Four paintings on display at the Los Angeles County Museum of Art were damaged this week and removed from public view. But officials declined to explain how the damage, which they characterized as minor, occurred.

Damaged were the paintings “L’Allegro,” by the 19th-Century American artist Thomas Cole; “Still Life” by Carlsen, another 19th-Century American artist; “Portrait of Cardinal Roberto Ubaldini” by Guido Reni, a 17th-Century Italian artist, and “Capricco Piazzo San Marco” by Canaletto, an 18th-Century Italian artist.

Pamela Jenkinson, the museum’s public information director, said the paintings were somehow damaged while on public view Tuesday morning. But she declined to say how, citing an investigation being conducted by museum security personnel.


Jenkinson said the paintings are being repaired by the museum’s conservation staff and “will be returning to galleries shortly.”

A caller to The Times had described the paintings as having been “slashed.” But Jenkinson said, “slashed is very, very extreme for what actually occurred.”

Asked if it would be more accurate to describe the paintings as having been scratched, she said yes.
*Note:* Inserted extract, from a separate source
DFT results

We ran LDA on Te2AsPSe [C2/m, no. 12] and found that its heat of formation is 0.00 eV per atom. We ran SCAN on YPt2In [Fm-3m, no. 225] (remark: doubtful: it includes the strain energy of another functional's geometry) and found that its heat of formation is -1.06 eV per atom. When LaY3Fe4C4 [I4mm, no. 107] is calculated with HSE06, the heat of formation is 0.22 eV per atom. We ran r2SCAN+SOC on CaAgIn2 [Cmcm, no. 63] (remark: doubtful: it includes the strain energy of another functional's geometry) and found that its heat of formation is -0.44 eV per atom. We ran PET-MAD-S 1.6 (machine-learned potential) on Be4Te3Se [Amm2, no. 38] and found that its heat of formation is -0.50 eV per atom. When Ni3Si [I4/mmm, no. 139] is calculated with r2SCAN, the heat of formation is -0.39 eV per atom. Experiment gives Ni3Si (Pm-3m) a formation enthalpy of -35.5 kcal/mol (298 K). When Sc3BiAs4O16 [P2, no. 3] is calculated with HSE06, the heat of formation is -2.02 eV per atom. When Ag3TaSe2Te2 [Cmm2, no. 35] is calculated with r2SCAN, the heat of formation is -0.39 eV per atom. When CsRbAuCl [F-43m, no. 216] is calculated with HSE06, the heat of formation is -1.09 eV per atom. We ran r2SCAN on Co4Pd [Immm, no. 71] and found that its heat of formation is 0.02 eV per atom. When LaNiSiN [P4/nmm] is calculated with TPSS (remark: doubtful: it includes the strain energy of another functional's geometry), the heat of formation is -1.11 eV per atom. When InAlWO6 [P-31c, no. 163] is calculated with r2SCAN, the heat of formation is -2.45 eV per atom. When Ti4TaNbMo6 [Cm] is calculated with rVV10 (remark: doubtful: it includes the strain energy of another functional's geometry), the heat of formation is -0.10 eV per atom. When AlIn2Se2S2 [C2/m, no. 12] is calculated with RPA@r2SCAN, the heat of formation is -0.75 eV per atom. We ran OFR2 on LaInSi [Pmmm, no. 47] (remark: doubtful: it includes the strain energy of another functional's geometry) and found that its heat of formation is -0.59 eV per atom. When Mg2NiAu [Fm-3m] is calculated with HSE06 (remark: doubtful: it includes the strain energy of another functional's geometry), the heat of formation is -0.37 eV per atom.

Asked what sort of instrument had been used to inflict the scratches, she replied, “I cannot tell you the kind of instrument.”

“The paintings themselves were not damaged,” she said, “just the varnish that painters from the beginning of time have put on their canvasses after finishing. . . . I really can’t emphasize enough that it was minor, superficial damage that occurred.”

The paintings, part of the museum’s permanent collection, were on display in four separate rooms, Jenkinson said.

She declined to say whether authorities believe the damage was done by members of the museum staff or the public.